If you can't be arsed to do that and just want to do a quick back-of-envelope calculation, you would just choose a non-parametric test which has less power but also fewer assumptions to worry about, which is why I did the binomial one. My guess is that the more powerful t-test would have returned a likelihood ratio closer to 1000:1 in favour of the model assuming an increase in D support from 2016 to 2017 in those six election districts. This is because of the generally large effect (mean = 17.7%) closely clustered around the mean. The binomial test ignores the size of the individual values and only considers whether they are positive or negative, so the evidence it gives in this case, while still strong, is not overwhelming.
If you have a lot of experience with numbers, you can also use the interocular trauma test, whereby if the data hits you between the eyes you can glean the existence of an effect without carrying out a formal test. A layperson's version of the interocular trauma test would be to believe that the house next to theirs is closer to them than the moon 365 days a year, without carrying out any formal measurements or doing a statistical test.
 Originally Posted by wufwugy
For example, if the regression is income = age, the variation in income over the range of age doesn't result in heteroskedasticity, yet if the regression is income = age + gender, then the variation in income over the range of age does result in heteroskedasticity?

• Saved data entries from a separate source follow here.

Q: What size of the valence band offset has been measured for CdTe ((100) face, room temperature deposit, not ordered, abrupt interface, with InSb)?
A: 0.87 eV.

composition	static permittivity (measured)
PbZr0.9Ti0.1O3 (film, epitaxial sputtered film on Pt/sapphire, along [111])	350
SiO2 (amorphous, film, at 1 MHz, laser CVD film, N <4 at.%, C <2 at.%)	4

Reported measurements

composition	value (experimental) [ratio]
BaTiO3 (Amm2): Factor by which the permittivity along [001] jumps up on going from tetragonal P4mm (2,300) to cubic Pm-3m (14,200) at the Curie point; cubic divided by tetragonal, from Merz's 1953 data	6.2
Experiments find that KCl (273 K) has a thermal conductivity of 6.95 W/(m K).
Experiment gives C (graphite, pyrolytic graphite, approximate, in the basal plane, 298 K) a thermal conductivity of 2000 W/(m K).
Experiments find that NaCl (at 0 or 20 °C) has a thermal conductivity of 7.1 W/(m K).
Experiment gives SiO2 (amorphous, vitreous, 600 K) a thermal conductivity of 1.74 W/(m K).
Experiment gives Cu0.804Zn0.196 (20 wt% Zn, 293 K) a thermal conductivity of 142 W/(m K).
Experiment gives Cu (173 K) a thermal conductivity of 420 W/(m K).
Experiment gives BeO (P63mc, ceramic, wurtzite, 373 K) a thermal conductivity of 222 W/(m K).
Experiment gives TiB2 (hexagonal) a thermal conductivity of 65 W/(m K).
Experiment gives Al (99.99% purity, 293 K) a thermal conductivity of 238 W/(m K).
Experiment gives C (graphite, HOPG, in the basal plane, 298 K) a thermal conductivity of 2000 W/(m K).
Experiment gives Sn (tetragonal) a thermal conductivity of 69 W/(m K).
Experiments find that Au (electrodeposited, 298 K) has a thermal conductivity of 296 W/(m K).
Experiment gives KAl2(AlSi3O10)(OH)2 (muscovite, along c) a thermal conductivity of 0.6694 W/(m K).
Experiment gives SiO2 (amorphous, fused silica, 1273 K) a thermal conductivity of 2.51 W/(m K).
Experiment gives ZrC (ceramic, pressed and sintered, 1673 K) a thermal conductivity of 35 W/(m K).
Experiment gives Al (polycrystal, 99.992% pure, H111 sheet, 373 K) a thermal conductivity of 239 W/(m K).
Experiment gives Zr (573 K) a thermal conductivity of 19 W/(m K).
Experiment gives V (400 K) a thermal conductivity of 33.3 W/(m K).
Experiment gives Cu (polycrystal, commercial tough-pitch copper, 99.90% Cu minimum) a thermal conductivity of 391 W/(m K).
Experiment gives Al2O3 (2073 K) a thermal conductivity of 7.24 W/(m K).
Experiment gives Be (300 K) a thermal conductivity of 200.1 W/(m K).
Experiment gives CaO (8.75% porosity, 1273 K) a thermal conductivity of 7.1 W/(m K).
Experiments find that Al2O3 (ceramic, 99.5% Al2O3 ceramic, 298 K) has a thermal conductivity of 31 W/(m K).
Experiments find that SiO2 (amorphous, fused silica, 673 K) has a thermal conductivity of 1.8 W/(m K).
| Material | E_g (eV) |
|---|---|
| Ir3Y | 0 |
| Y2Ir2O7 | 0.4 |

- Ce0.84La0.16Ru2Si2: magnetic order (lab-measured) antiferromagnetic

compound & method & heat of fusion [kJ/mol] \\
\hline
KNO3 & experiment & 10.8 \\
CsCl (I) & experiment & 20.16 \\
H2S & experiment & 2.3781 \\
Pb & experiment & 4.774 \\
SbCl5 & experiment & 10.04 \\
Eu (bcc) & experiment & 9.1 \\
BrF3 (solid) & experiment & 12.05 \\
MgO & experiment & 77.4 \\
NbC (Fm-3m, B1) & experiment & 91.7 \\
CeBr3 (P63/m) & experiment & 51.88 \\
LiNO3 & experiment & 24.9 \\
CsF & experiment & 21.7 \\
Na2Ti2O5 & experiment & 109.62 \\
Sb & experiment & 19.62 \\
H2SO4 & experiment & 9.877 \\
Rn & experiment & 3.3 \\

MnCO3 (R-3c, at 589 nm, rhodochrosite, in the basal plane) by measurement -> refractive index 1.816
PbS (at 1900 nm) by measurement -> refractive index 4.24
KNO3 (at 589 nm, greatest principal value) by measurement -> refractive index 1.507
SrMoO4 (at 589 nm, tetragonal) by measurement -> refractive index 1.91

Values from experiment

C6H6 (Pbca, film, synchrotron UV absorption, 25 K) | measured | optical gap 4.69 eV
Mo0.5W0.5Se2 (P-6m2, film, 1 layer, micro-photoluminescence, 300 K) | measured | optical gap 1.57 eV
MoSe2 (P63/mmc, monolayer, single-layer, photoluminescence, 300 K) | measured | optical gap 1.54 eV
WS2 (P63/mmc, monolayer, photoluminescence, 295 K) | measured | optical gap 2.01 eV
Values from experiment

CdIn2S4 (photovoltaic effect, 300 K) was studied experimentally, and its smallest direct gap equals 2.47 eV. As measured, Si (low temperature) is found to have a smallest direct gap of 3.45 eV. ZnSiP2 (298 K) was studied experimentally, and its smallest direct gap equals 2.96 eV. As measured, GaP (at zone centre, estimated for 0 K, 0 K) is found to have a smallest direct gap of 2.87 eV. As measured, Ga0.25Al0.75As (Schottky barrier photoresponse, 300 K) is found to have a smallest direct gap of 2.42 eV. AlP (F-43m, zincblende, optical, 4 K) was studied experimentally, and its smallest direct gap equals 3.63 eV. As measured, TlGaS2 (monoclinic, low temperature, exciton peak plus estimated exciton binding energy, exciton absorption) is found to have a smallest direct gap of 2.62 eV. As measured, Mo0.4W0.6Se2 (A exciton transition energy, exciton binding not added, piezoreflectance, 300 K) is found to have a smallest direct gap of 1.56 eV. FeSi2 was studied experimentally, and its smallest direct gap equals 0.83 eV. As measured, CdO is found to have a smallest direct gap of 2.3 eV. CdO (polycrystal, Burstein-shifted, degenerate n-type, 0.9-1.6e20 electrons per cm3, photocurrent quantum-yield spectra) was studied experimentally, and its smallest direct gap equals 2.29 eV. As measured, ReSi2 (film, phase may be ReSi1.75, optical absorption) is found to have a smallest direct gap of 0.36 eV.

Experimental results

Researchers measured CsNH2 (Pm-3m, β, for Cs-N) and found that its bond length is 3.52 Å.
Researchers measured KTeF5 (Pbcm, basal F1 site, for Te-F) and found that its bond length is 1.96 Å.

Laboratory data

| compound | band gap [eV], experimental |
|---|---|
| La2Ga0.33SbS5 | 1.76 |
| Li0.2Na0.8AsSe2 | 1.57 |
| Ba4InAgSe6 | 2.41 |
| NbSnIr | 0.28 |
| AlP | 2.52 |
| Li2CdSnS4 | 3.26 |
| Ba5Cd(Ga2Se5)3 | 2.6 |
| Yb(SbS2)2 | 1.12 |
| TaCu3S4 | 3.0 |
| Ho2O3 | 5.42 |
| InSnAsSe | 0.26 |
| Nd4(GeS4)3 | 2.62 |
| RbBi3Se5 | 0.48 |
| La2V2IO9 | 3.63 |
| AsPPt | 0.4 |
| Cs2ZnGe3S8 | 3.33 |
| EuTe | 2.0 |
| EuSe | 3.1 |
| KAg2SbS4 | 2.2 |
| Rb2TeBr6 | 2.14 |
| Ga1.1Sb0.9Te0.3 | 0.7 |
| Zn0.2Hg0.8Te | 0.07 |
| K9Bi13S24 | 1.4 |
| PRuS | 1.4 |
| Ge(Bi3O5)4 | 3.25 |
| PtAs2 | 0.55 |
| Cd3Bi2 | 0.2 |
| Tl2TeS3 | 1.6 |
| Cr2O3 | 3.4 |
| Zn0.99Hg0.01Se | 2.6 |
| Zn0.92Hg0.08Te | 1.9 |
| PbSe | 0.26 |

Measured properties

Experiments find that Dy2.333Pb0.5S4 (cubic) has a unit cell of a = 8.406 Å.
Experiments find that Ti2N (I41/amd, α, tetragonal) has a unit cell of a = 4.14 Å, c = 8.805 Å.
Experiment gives TiAg (P4/nmm, γCuTi type (B11)) a unit cell of c = 8.12 Å.
Experiments find that Na7Am6F31 (R-3, Na7Zr6F31 type) has a unit cell of a = 14.48 Å, c = 9.665 Å.
Experiments find that CaCl2(H2O)6 (J1_3 type) has a unit cell of a = 7.88 Å, c = 3.92 Å.
Experiments find that Ba0.5Pb0.5Cr2S4 (powder, hexagonal) has a unit cell of a = 21.737 Å, c = 3.44 Å.
Experiment gives La3Ni13B2 (P6/mmm, 298 K) a unit cell of a = 5.072 Å.
Experiments find that ZrAl3 (I4/mmm, ZrAl3 type (D0_23)) has a unit cell of a = 4.01 Å, c = 17.29 Å.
Values from experiment

Experiments find that BaCu2Si2O7 has a Néel temperature of 9.2 K.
The band gap is 3.25 eV for BaZnSnS4, 3.76 eV for Li2CdSiS4, 3.91 eV for Li6PS5I and 5.5 eV for BeS.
Cobalt disulfide is a metal ($E_g$ = 0 eV).

The valence and conduction bands of NbS₃ (P21/m) are separated by 0.38 eV.

KInSn₂S₆ has a bandgap of approximately 2.17 eV.

ZnEuGeS₄ has a wider bandgap (2.26 eV) than iron germanium sulfide (Fe₂GeS₄) (1.36 eV).

Li₂CdSiS₄ possesses a bandgap of around 3.76 eV.

Zn₃(PS₄)₂ is characterized by a bandgap of about 3.3 eV.

ZnIn₂S₄ (hexagonal) is a semiconductor with a bandgap of around 2.29 eV.

SiSn₂S₄ has a bandgap of about 2.0 eV.

The accepted value for the bandgap of zinc disulfide (ZnS₂) is 2.7 eV.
Measured properties

Researchers measured ZrB2 (P6/mmm, AlB2 type (C32)) and found that its melting point is 3250 °C.

When As2O3 (monoclinic, approximate) is measured, the melting point is 315 °C.

Researchers measured CaF2 and found that its melting point is 1432 °C.

Researchers measured VC0.97 and found that its melting point is 2648 °C.

Researchers measured Pu (ε) and found that its melting point is 635 °C.

When MoSi2 (tetragonal) is measured, the melting point is 1980 °C.

When NbC (fcc) is measured, the melting point is 3500 °C.

When Re (approximate value) is measured, the melting point is 3200 °C.

Researchers measured Ir (fcc) and found that its melting point is 2448 °C.

Researchers measured TaC0.98 and found that its melting point is 3983 °C.

Researchers measured Sc2O3 and found that its melting point is 2430 °C.

Researchers measured BiCl3 and found that its melting point is 232 °C.

Researchers measured Nb5Si3 (I4/mcm, β, W5Si3 type, congruent) and found that its melting point is 2520 °C.

When Sb2S3 (Pnma, stibnite) is measured, the melting point is 556 °C.

Researchers measured NdB6 (cubic) and found that its melting point is 2610 °C.

Researchers measured Sb (α) and found that its melting point is 630.7 °C.

Researchers measured CsI3 (orthorhombic) and found that its melting point is 207.5 °C.

Researchers measured AgNO3 and found that its melting point is 208.6 °C.

When Al2O3 (approximate) is measured, the melting point is 2070 °C.

Researchers measured RbZr2F9 and found that its melting point is 575 °C.

Researchers measured ScCl3 and found that its melting point is 960 °C.

When H4P2O6 is measured, the melting point is 70 °C.

When RbI (Fm-3m, NaCl structure) is measured, the melting point is 647 °C.

Researchers measured Cu0.690Al0.267Ni0.032Ti0.011 and found that its melting point is 1045 °C.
| Material | $E_g$ (eV) |
|---|---|
| CaLa₂Ti₃O₁₀ | 3.4 |
| La5Cu6.33O4S7 | 2.0 |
- Sn0.05Pb0.95Se: experimental gap 0.12 eV
- Cu2Ta4O11: experimental gap 2.6 eV
- Cs2Ga2Se5: experimental gap 1.95 eV
- La2O3: experimental gap 5.4 eV
- Ba3MgTa2O9: experimental gap 4.28 eV
- CuP2: experimental gap 1.45 eV
- Zn4.5GaSn0.5O7: experimental gap 3.0 eV
- Ba2TaInO6: experimental gap 4.17 eV
- Si0.6Ge0.4: experimental gap 0.94 eV
- Cs3PW3O13: experimental gap 3.27 eV
- Sn0.03TePb0.97: experimental gap 0.21 eV
- CrSb2: experimental gap 0.14 eV
- Ba3GeS5: experimental gap 3.0 eV
- Tl3AsSe3: experimental gap 1.3 eV
- Ca3Sb2: experimental gap 1.4 eV
- NaInSe2: experimental gap 2.8 eV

Values from experiment

In the laboratory, Sb1.48Bi0.52Te3 (polycrystal, lattice part, p-type, 0.01 wt% Pb doped, sintered and pressed, 298 K) shows a thermal conductivity of 0.876 W/(m K).

In the laboratory, Sr (273 K) shows a thermal conductivity of 36.4 W/(m K).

Sb0.4Bi0.6SeI is a semiconductor with a band gap of about 1.34 eV.

LiMgBi has a 0.4 eV band gap.

Silver bismuthate (AgBiO3) is known to have a band gap of approximately 0.87 eV.

The valence and conduction bands of BiRhO3 are separated by 1.3 eV.

AgBi is a metallic conductor, and has no band gap.

Bismuth thiobromide has a band gap of 1.88 eV.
Laboratory data

In the laboratory, UCuAs2 (tetragonal) shows a Curie temperature of 131 K.
In the laboratory, Ni43Mn44Co2Sn11 (polycrystal, austenite, Heusler, austenitic phase, arc-melted) shows a Curie temperature of 334 K.
In the laboratory, (Bi0.96Fe0.04)2Te3 (approximate, bulk Fe-doped) shows a Curie temperature of 12 K.
In the laboratory, Sr2VFeAsO3 (weak ferromagnetism of V 3d) shows a Curie temperature of 55 K.
According to lab measurements, Gd22Tb4Fe74 (amorphous, film) has a Curie temperature of 450 K.
According to lab measurements, Ce1.5Nd1.5Al (polycrystal, approximate, from resistivity drop) has a Curie temperature of 24 K.
According to lab measurements, Sr2CrWO6 (double perovskite) has a Curie temperature of 450 K.
According to lab measurements, Fe2.19N (ε) has a Curie temperature of 167 K.
According to lab measurements, GdCo12B6 (R-3m) has a Curie temperature of 161 K.
According to lab measurements, La0.75Na0.25MnO3 (polycrystal, rhombohedral, at 1 kOe) has a Curie temperature of 324 K.
In the laboratory, Eu3Fe5O12 shows a Curie temperature of 563 K.
According to lab measurements, Mg0.5Mn2.5O4 (spinel) has a Curie temperature of 20 K.
In the laboratory, Mn0.08Ga0.92As (F-43m, zinc blende, optimal Mn doping, p-type) shows a Curie temperature of 170 K.
According to lab measurements, Ni0.92Sn0.08 has a Curie temperature of 348 K.
In the laboratory, Ga0.949Mn0.051As (film, approximate, where remanence vanishes) shows a Curie temperature of 70 K.
In the laboratory, Ni50Mn25Ga23Fe2 (austenite, microwire, approximate value stated for whole Fe-doped series) shows a Curie temperature of 390 K.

Forbidden gap
- K2Hg6S7: 1.51 eV
- Hg2GeTe4: 0.4 eV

HfGeS (tetragonal) by measurement -> unit cell a = 3.61 Å, c = 7.94 Å
Cu(IO3)2 (α, 298 K) by measurement -> unit cell a = 5.569 Å, b = 5.111 Å, c = 9.27 Å
LaNiO3 (cubic cell) by measurement -> unit cell a = 3.86 Å
MgGeF6(H2O)6 (R-3) by measurement -> unit cell a = 9.58 Å, c = 9.78 Å
In0.13Co4Sb12 (filled skutterudite, 100 K) by measurement -> unit cell a = 9.039 Å
Ti2GeC (P63/mmc, 298 K) by measurement -> unit cell a = 3.078 Å, c = 12.934 Å
BaAl0.8Fe11.2O19 (ceramic, M-type hexaferrite, sintered with 3 wt% Bi2O3) by measurement -> unit cell a = 5.877 Å, c = 23.134 Å
SnTe (Fm-3m, rock-salt, 300 K) by measurement -> unit cell a = 6.33 Å
PbBi8Te13 (trigonal) by measurement -> unit cell a = 4.398 Å, c = 132.89 Å
K3IO5 (P4/ncc, powder) by measurement -> unit cell a = 5.924 Å, c = 18.13 Å
SrRuO3 (orthorhombic perovskite) by measurement -> unit cell a = 5.57 Å, b = 5.53 Å, c = 7.85 Å
Sb2S2O (kermesite) by measurement -> unit cell b = 8.21 Å
Zn70Mg11Sm19 ((Zn,Mg)4RE type, hexagonal) by measurement -> unit cell a = 14.3 Å, c = 14.1 Å
YBa2Cu3O7 (orthorhombic, perovskite-like, oxygen-deficient) by measurement -> unit cell a = 3.82 Å, b = 3.89 Å, c = 11.68 Å
Ga2Tb (P6/mmm, AlB2 type) by measurement -> unit cell a = 4.209 Å, c = 4.095 Å
PbS (Fm-3m, halite, 298 K) by measurement -> unit cell a = 5.936 Å
(NH4)2Mg3H4(PO4)4(H2O)8 (hannayite, synthetic, triclinic cell) by measurement -> unit cell a = 7.7 Å, b = 11.51 Å, c = 6.7 Å
Ca5(PO4)3F (P63/m, fluorapatite) by measurement -> unit cell a = 9.393 Å, c = 6.884 Å
OsO4 (I12/a1 setting, transformed from C2/c) by measurement -> unit cell a = 8.632 Å, b = 4.515 Å, c = 9.488 Å
Ca2MnAl2(SiO4)(Si2O7)O(OH) (piemontite) by measurement -> unit cell a = 8.843 Å, b = 5.664 Å, c = 10.15 Å
Cu11Sb2 (η (orthorhombic, near A3)) by measurement -> unit cell a = 9.29 Å, b = 8.18 Å, c = 8.63 Å
Se (hex) by measurement -> unit cell a = 4.36 Å
TiSi2 (orthorhombic) by measurement -> unit cell a = 8.253 Å
Pu (β, monoclinic, 366 K) by measurement -> unit cell a = 9.227 Å, b = 10.449 Å, c = 7.824 Å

Both income and age in the example you give are variables that can have continuous values. If, e.g., you draw a scatterplot of income and age, you'd expect there to be a tight cluster around people 0-1 yrs old having an income of 0, and as age increases, the spread of incomes around age would increase, so that the overall impression would be of a cone-shaped distribution. That would be an example of heteroscedascity, because age would strongly predict income at age 0-1 but not so well at age 50-51 (or whatever). The Pearson correlation coeffecient of that analysis based on a normal distribution would be problematic, and a sensible statistician would not do a Pearson correlation but would do something where normality is not one of the assumptions, known as a non-parametric test, such as a Spearman's rho correlation. Moreover, things would get more complicated if your data included people over 65 who are retired and generally not having a lot of income.
If you added in gender as a coefficient, its interaction with the other variables would be another potential source of violation of normality.
|